The story is based around a Melbourne photographer named Abraham.
“Abraham is given a prediction that he’s only got a short time to live,” Ms Cannon said.
“Peter was not ill when he wrote that book. So it’s a terrible thing of life imitating art.
“Once he’s given that prediction, he’s a cynic so he needs something really to jolt him out.
“That makes him start to reflect on his life and the book is a story of his reflection on his life.”
Ms Cannon said the tale was a reflection on Mr Davis’s life and way of thinking.
“But even though it sounds kind of heavy, lots of people have been saying it’s very accessible because of the way the story is,” she said.
“Peter was a storyteller so whether he was teaching or talking to us he always spoke in stories.”
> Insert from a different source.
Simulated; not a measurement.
{"material": "amorphous SiO₂/largely crystalline HfO₂ with an oxide layer of 75% Tm and 25% C", "family": "dipole layers between amorphous silica and largely crystalline hafnia", "design": {"dopant": "Tm", "codopant": "C", "share": 25}, "added_cations_1e14_per_cm2": {"C": 1.81, "Tm": 5.44}, "method": "Learned potentials made this structure. NEP89 quenched the two films, and PET-MAD relaxed them, and then, with every mass set to 25 u, melted the middle of the stack at 5000 K, held it at 3200 K for 4.5 ps, cooled it to 1400 K in 9 ps and then to 100 K, and relaxed it. r²SCAN in our DFT code at 500 eV (PAW, Γ point, dipole correction) then relaxed it for up to 12 steps, towards 0.12 eV/Å. Atoms tagged 0 stayed where the potentials put them, and those tagged 2 moved as one body. The undoped stacks' and crystalline oxides' values were calculated beforehand in our DFT code, with the same PAW files. A threshold shift is the vacuum step of a blank, which is the same stack with a layer of HfO₂, less this stack's. The learned potential is poor for open 4f shells, so it melted Lu in place of Tm, and only the DFT relaxation tells the two apart. There Tm is trivalent, with its 4f electrons held in the core, so their levels are left out of the gap. In trials with C alone, no chain of bonds joined the silica to the hafnia in 12 of 16 cells. The shift of such a cell is that of two separate faces with the oxide between them, and not of a bonded gate stack. About half of the carbon was free CO₂.", "check_against_measurements": "This method missed its check: for six elements, differences between mean shifts were 0.32 V off, where 0.25 was allowed and predicting no change gives 0.44. That supports a large change's direction, and not its size. The other quantities are unchecked. No measured shift was compared for C. No measured shift was compared for Tm.", "limits": "There is no silicon channel, gate metal or fixed charge, and the layer was put at the interface by hand. The potentials have no explicit long-range electrostatics. PET-MAD's energies favour large dipoles more than r²SCAN's do, so it probably exaggerates differences between layers. The slab's free faces can set its gap. The melt's height is fixed by an assumed volume for each oxide, which the added thickness mostly repeats.", "note": "This is one small glass. Its step scatters from glass to glass by 0.6 to 1.2 V, depending on the layer, so only the mean of many is a prediction. A state's shares are as our DFT code divides it among the atoms, and another division would give other shares.", "caution": "Some of these results are doubtful; see the notes after them.", "zero_of_the_shifts": "The blank only adds HfO₂ to HfO₂, which should shift nothing, yet its vacuum step lies 0.26 ± 0.05 V from that of the stack with no layer, for an unknown cause. So the zero of these shifts is unsure by about that much, and those from the blank were mostly more negative than the measured ones.", "threshold_shift_of_all_cells_V": {"mean": -0.318, "standard_error": 0.092, "cells": 124, "mean_from_the_stack_with_no_layer": -0.047}, "r2SCAN": {"vacuum_step_hafnia_less_silica_eV": 0.21, "slab_gap_eV": 3.708, "highest_filled_state_shares": {"O": 0.96, "Si": 0.0, "Hf": 0.04, "Tm": 0.0, "C": 0.0}, "lowest_empty_state_shares": {"O": 0.67, "Si": 0.13, "Hf": 0.03, "Tm": 0.17, "C": 0.01}, "threshold_shift_V": -2.068, "largest_force_left_eV_per_angstrom": 0.115, "dopants": {"C": {"effective_coordination_number": 2.87, "oxygen_bond_angstrom": 1.275, "share_of_its_oxygens_on_Si": 0.17, "share_of_its_oxygens_on_Hf": 0.5}, "Tm": {"effective_coordination_number": 4.97, "oxygen_bond_angstrom": 2.199, "share_of_its_oxygens_on_Si": 0.4, "share_of_its_oxygens_on_Hf": 0.45}}, "Si_O_Si_bridges": 43, "oxygens_on_one_Si": 11, "O_O_bonds": 0}, "structure_from_the_learned_potentials": {"cell_angstrom": [10.5, 10.5, 30.0], "elements": "O O Si O Si O O O O O Si Si O O O O O O O Si O O Si O O O O O Si O O O O Si O Si O Si O O Si O O O Si O O O Si O Si Si Si Si Si O O O O O O O O O Si Si Si Si O Si O Si Hf O O O Hf Hf O O O O O O Hf Hf O O O O O O O O O O O O O O O Hf Hf O O Hf Hf O O Hf Hf O O O Hf O O Hf Hf Hf O Hf O O O O O Hf O O Hf Hf O Hf O O O O Hf Hf O O Hf Hf O O Tm O C C O O O O O O Tm O O Tm Tm Tm O O Tm", "tags": "000100110111100000111011001101010000010101100100101111111100111110000000112212212121222121111221222222112111122221221122112121122211211112121112111111111111111111111", "positions_angstrom": [[3.497, 2.172, 6.525], [4.709, 10.22, 8.852], [0.591, 2.062, 8.887], [7.424, 2.538, 9.718], [2.102, 1.363, 6.535], [1.678, 7.81, 5.427], [0.578, 2.208, 10.492], [3.109, 3.798, 11.653], [9.574, 1.588, 8.543], [8.668, 0.332, 10.653], [6.964, 4.071, 10.043], [9.104, 5.364, 12.109], [5.651, 4.072, 11.026], [1.025, 2.388, 5.87], [9.637, 4.157, 6.618], [4.038, 8.484, 6.079], [7.383, 0.137, 8.494], [5.687, 0.768, 6.685], [4.999, 8.383, 10.85], [4.349, 4.844, 11.62], [9.98, 6.297, 10.763], [10.448, 8.305, 9.16], [4.641, 1.006, 9.87], [4.6, 5.508, 13.064], [1.365, 6.654, 7.808], [8.922, 6.267, 8.238], [8.245, 8.155, 10.239], [2.341, 7.944, 10.124], [2.509, 8.99, 6.185], [9.942, 9.209, 12.2], [2.26, 10.498, 5.66], [3.311, 1.356, 10.729], [4.19, 7.248, 8.456], [8.236, 1.189, 9.362], [9.948, 6.637, 5.892], [6.011, 10.142, 7.826], [7.526, 5.428, 6.198], [3.963, 7.481, 10.029], [5.747, 3.474, 6.6], [7.69, 9.199, 16.266], [4.978, 2.168, 7.139], [7.747, 5.491, 13.111], [8.169, 4.782, 10.793], [4.911, 2.234, 8.782], [9.001, 5.64, 6.746], [7.222, 9.274, 12.238], [5.216, 6.1, 6.56], [1.629, 1.094, 8.083], [0.236, 2.577, 12.023], [0.963, 3.523, 8.247], [5.656, 9.56, 11.868], [9.313, 7.154, 9.535], [7.447, 0.246, 15.898], [3.131, 2.244, 12.1], [8.566, 9.371, 11.332], [3.852, 6.019, 10.651], [0.523, 8.852, 15.586], [1.624, 1.959, 12.742], [6.573, 4.87, 8.653], [2.074, 9.091, 7.738], [5.983, 0.417, 15.291], [5.67, 0.484, 11.033], [9.71, 1.606, 12.836], [4.187, 1.98, 13.251], [8.634, 1.967, 14.014], [6.244, 4.941, 7.046], [4.938, 7.596, 7.088], [1.471, 7.997, 8.733], [6.199, 8.6, 7.36], [1.042, 6.544, 6.208], [1.518, 5.007, 5.925], [0.704, 3.779, 6.644], [9.878, 9.386, 20.459], [4.554, 10.144, 20.766], [6.43, 6.342, 22.758], [9.93, 3.819, 22.568], [8.069, 8.411, 18.065], [8.179, 5.227, 23.05], [8.175, 9.106, 24.504], [8.393, 0.093, 20.934], [6.429, 3.818, 22.566], [8.366, 2.92, 19.438], [2.929, 6.341, 22.759], [6.046, 1.775, 19.737], [4.679, 5.228, 23.05], [1.178, 10.479, 23.036], [8.182, 6.667, 24.57], [4.69, 3.461, 15.6], [9.928, 1.098, 22.75], [4.714, 8.991, 17.533], [7.74, 4.871, 15.857], [2.101, 8.504, 13.278], [2.82, 0.138, 15.183], [4.676, 9.107, 24.508], [4.679, 6.666, 24.573], [9.457, 2.834, 15.236], [6.426, 9.07, 22.554], [4.677, 3.853, 24.519], [9.929, 6.344, 22.748], [4.677, 1.411, 24.564], [9.929, 9.073, 22.552], [6.43, 7.816, 24.14], [7.942, 0.994, 19.166], [6.843, 6.964, 17.933], [2.929, 9.068, 22.554], [8.36, 3.773, 17.418], [5.086, 7.102, 16.953], [3.414, 7.544, 15.805], [1.164, 5.337, 20.712], [1.178, 5.227, 23.049], [9.929, 7.815, 24.135], [1.18, 3.853, 24.521], [1.178, 1.41, 24.567], [10.194, 4.063, 12.26], [2.929, 7.816, 24.141], [2.928, 1.094, 22.748], [4.122, 5.61, 17.889], [2.9, 9.095, 20.455], [9.929, 2.56, 24.148], [6.428, 2.56, 24.146], [9.302, 7.588, 19.763], [4.561, 3.583, 17.629], [8.177, 3.853, 24.522], [7.304, 2.723, 13.705], [2.927, 3.817, 22.565], [4.876, 4.896, 20.776], [2.876, 10.17, 18.765], [4.677, 10.478, 23.034], [1.174, 6.666, 24.57], [6.428, 1.094, 22.752], [6.58, 3.717, 20.378], [4.896, 0.162, 18.813], [8.178, 1.411, 24.568], [4.362, 1.408, 15.185], [1.161, 10.059, 20.883], [8.046, 5.094, 20.897], [9.402, 10.075, 18.631], [1.177, 9.106, 24.506], [9.773, 5.641, 20.082], [8.178, 10.481, 23.035], [9.499, 5.115, 18.258], [5.958, 6.784, 15.102], [3.121, 5.287, 19.884], [2.928, 2.56, 24.144], [9.544, 7.487, 16.586], [6.779, 9.81, 18.807], [0.719, 7.574, 12.085], [4.424, 1.519, 17.324], [0.163, 8.149, 16.612], [10.296, 2.179, 16.093], [6.406, 4.037, 18.291], [4.826, 9.42, 13.198], [9.896, 6.438, 13.247], [0.894, 8.122, 17.637], [8.513, 0.499, 14.685], [3.101, 3.547, 18.934], [6.2, 4.462, 14.247], [0.54, 1.281, 15.679], [7.688, 1.401, 17.078], [8.206, 6.707, 14.865], [1.04, 10.286, 14.008], [2.652, 9.246, 16.833], [3.038, 7.297, 19.771], [10.201, 2.604, 17.274], [4.066, 7.595, 13.86]]}, "structure_after_r2SCAN": {"cell_angstrom": [10.5, 10.5, 30.0], "elements": "O O Si O Si O O O O O Si Si O O O O O O O Si O O Si O O O O O Si O O O O Si O Si O Si O O Si O O O Si O O O Si O Si Si Si Si Si O O O O O O O O O Si Si Si Si O Si O Si Hf O O O Hf Hf O O O O O O Hf Hf O O O O O O O O O O O O O O O Hf Hf O O Hf Hf O O Hf Hf O O O Hf O O Hf Hf Hf O Hf O O O O O Hf O O Hf Hf O Hf O O O O Hf Hf O O Hf Hf O O Tm O C C O O O O O O Tm O O Tm Tm Tm O O Tm", "tags": "000100110111100000111011001101010000010101100100101111111100111110000000112212212121222121111221222222112111122221221122112121122211211112121112111111111111111111111", "positions_angstrom": [[3.497, 2.172, 6.525], [4.709, 10.22, 8.852], [0.591, 2.062, 8.887], [7.409, 2.522, 9.687], [2.102, 1.363, 6.535], [1.678, 7.81, 5.427], [0.642, 2.162, 10.478], [3.161, 3.729, 11.576], [9.574, 1.588, 8.543], [8.682, 0.31, 10.635], [7.001, 4.058, 10.024], [9.166, 5.294, 12.078], [5.702, 4.056, 11.016], [1.025, 2.388, 5.87], [9.637, 4.157, 6.618], [4.038, 8.484, 6.079], [7.383, 0.137, 8.494], [5.687, 0.768, 6.685], [4.984, 8.377, 10.896], [4.376, 4.797, 11.585], [9.992, 6.278, 10.728], [10.448, 8.305, 9.16], [4.653, 1.002, 9.857], [4.624, 5.405, 13.044], [1.365, 6.654, 7.808], [8.922, 6.267, 8.238], [8.226, 8.139, 10.204], [2.352, 7.924, 10.111], [2.509, 8.99, 6.185], [9.982, 9.117, 12.12], [2.26, 10.498, 5.66], [3.314, 1.277, 10.712], [4.19, 7.248, 8.456], [8.236, 1.189, 9.362], [9.948, 6.637, 5.892], [6.011, 10.142, 7.826], [7.526, 5.428, 6.198], [3.97, 7.473, 10.036], [5.747, 3.474, 6.6], [8.098, 8.788, 16.075], [4.978, 2.168, 7.139], [7.826, 5.322, 13.076], [8.246, 4.716, 10.742], [4.911, 2.234, 8.782], [9.001, 5.64, 6.746], [7.24, 9.257, 12.203], [5.216, 6.1, 6.56], [1.629, 1.094, 8.083], [0.312, 2.551, 12.004], [0.963, 3.523, 8.247], [5.69, 9.6, 11.848], [9.316, 7.155, 9.528], [7.769, -0.158, 15.782], [3.182, 2.187, 12.079], [8.593, 9.342, 11.304], [3.883, 6.005, 10.648], [0.758, 8.704, 15.587], [1.686, 1.933, 12.73], [6.573, 4.87, 8.653], [2.074, 9.091, 7.738], [6.283, -0.034, 15.226], [5.724, 0.501, 10.989], [9.73, 1.614, 12.734], [4.292, 1.893, 13.16], [8.72, 1.756, 13.986], [6.244, 4.941, 7.046], [4.938, 7.596, 7.088], [1.471, 7.997, 8.733], [6.199, 8.6, 7.36], [1.042, 6.544, 6.208], [1.518, 5.007, 5.925], [0.704, 3.779, 6.644], [10.203, 8.894, 20.327], [4.946, 9.624, 20.653], [6.757, 5.768, 22.612], [10.257, 3.245, 22.422], [8.385, 7.995, 17.946], [8.507, 4.653, 22.904], [8.503, 8.532, 24.358], [8.717, -0.407, 20.789], [6.757, 3.244, 22.42], [8.656, 2.506, 19.271], [3.257, 5.768, 22.614], [6.389, 1.322, 19.651], [5.006, 4.654, 22.904], [1.505, 9.905, 22.89], [8.51, 6.093, 24.424], [4.887, 3.1, 15.476], [10.256, 0.525, 22.604], [4.955, 8.622, 17.514], [7.829, 4.578, 15.75], [2.248, 8.362, 13.197], [3.059, -0.055, 15.11], [5.004, 8.533, 24.362], [5.007, 6.092, 24.427], [9.536, 2.608, 15.238], [6.754, 8.496, 22.409], [5.005, 3.279, 24.373], [10.257, 5.77, 22.602], [5.004, 0.837, 24.419], [10.257, 8.499, 22.407], [6.757, 7.243, 23.995], [8.312, 0.565, 19.047], [7.134, 6.616, 17.547], [3.257, 8.494, 22.408], [8.518, 3.425, 17.259], [5.238, 6.778, 16.85], [3.595, 7.368, 15.714], [1.446, 4.864, 20.544], [1.506, 4.653, 22.903], [10.257, 7.241, 23.989], [1.507, 3.279, 24.375], [1.506, 0.837, 24.421], [10.328, 4.062, 12.194], [3.257, 7.242, 23.995], [3.256, 0.52, 22.603], [4.388, 5.208, 17.748], [3.258, 8.643, 20.33], [10.257, 1.986, 24.002], [6.756, 1.986, 24.001], [9.558, 7.123, 19.626], [4.777, 3.17, 17.484], [8.505, 3.279, 24.377], [7.314, 2.422, 13.778], [3.255, 3.244, 22.419], [5.161, 4.4, 20.635], [3.2, 9.895, 18.755], [5.005, 9.904, 22.888], [1.502, 6.092, 24.424], [6.756, 0.52, 22.606], [6.865, 3.255, 20.261], [5.235, -0.204, 18.744], [8.506, 0.837, 24.423], [4.704, 1.052, 14.986], [1.488, 9.523, 20.754], [8.349, 4.606, 20.764], [9.748, 9.63, 18.499], [1.505, 8.532, 24.361], [10.044, 5.168, 19.935], [8.506, 9.907, 22.889], [9.645, 4.766, 18.098], [6.067, 6.572, 14.969], [3.395, 4.847, 19.762], [3.256, 1.986, 23.998], [9.921, 7.129, 16.484], [7.115, 9.41, 18.613], [0.775, 7.478, 12.065], [4.745, 1.106, 17.159], [0.484, 7.865, 16.538], [10.505, 1.994, 16.005], [6.623, 3.586, 18.17], [4.855, 9.531, 13.188], [9.938, 6.364, 13.223], [1.252, 7.797, 17.539], [8.781, 0.236, 14.549], [3.31, 3.145, 18.771], [6.277, 4.275, 14.178], [0.786, 1.196, 15.475], [8.028, 0.962, 16.974], [8.31, 6.511, 14.926], [1.263, 10.124, 14.013], [2.913, 9.091, 16.807], [3.341, 6.862, 19.611], [10.458, 2.348, 17.198], [4.245, 7.528, 13.789]]}, "notes_on_the_results": {"known_limit": "Where our DFT code holds a lanthanide's 4f shell in the core, it uses pslibrary's PAW files with an added f projector. That projector was set by agreement with VASP, so a repeat in VASP isn't wholly independent. "}, "run_times": ["melt and quench of 2 cells with the learned potential PET-MAD, 64 runs (165 atoms): 2,733 to 6,020 s each on 4 vCPUs (AMD EPYC).", "r²SCAN relaxation in our DFT code, 126 runs (165 atoms): 150 to 1,183 s each on 16 vCPUs (AMD EPYC, Intel Xeon).", "HSE06 single point in our DFT code, 4 runs (165 atoms): 540 to 1,807 s each on 16 vCPUs (AMD EPYC, Intel Xeon)."]}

Abraham’s Pictures was Mr Davis’s first work of fiction. He began writing it for his PhD which RMIT University awarded him in December 2007.
He had written for international and national newspapers and magazines for 25 years before he tried his hand at fiction.
Mr Davis was also an avid photographer and several of his shots are used in the book and attributed to have been taken by the Abraham character for his exhibition.
“So he’s kind of had a bit of a breakthrough in having a novel with pictures,” Ms Cannon said.
His work as a freelance writer and photographer took Mr Davis around the world.
He was reporting in Berlin during the fall of the Berlin Wall and was nominated for a United Nations Media Peace Prize for his features and photographs documenting life in the Mumbai slums.
Before his death, Mr Davis said he’d always lived with a sense of being an outsider.
“So I have sought to look at how others establish a sense of place in their world while working out my own,” he had said.
“And my own place has been firmly rooted in the milieu of both teaching and story telling.”
Mr Davis had said the two were intertwined. “As a story teller I have taken delight in helping others find a creative expression with their own narrative,” he said.
“I am proud to have mentored many young writers and photographers seeking creative expression.”
Mr Davis battled melanoma for several years before he died.
He said the experience was “an unbelievable roller coaster” for him, Ms Cannon and their friends and family.
“There have been times where I felt cheated – 53 is, after all, not old,” he said.
“There are so many more things I have wanted to achieve – to see – to dream and to imagine.”
He said his illness served as a reminder of the value of loved ones. “I have always known this but as the months unfolded I came to cherish this more than anything,” he said.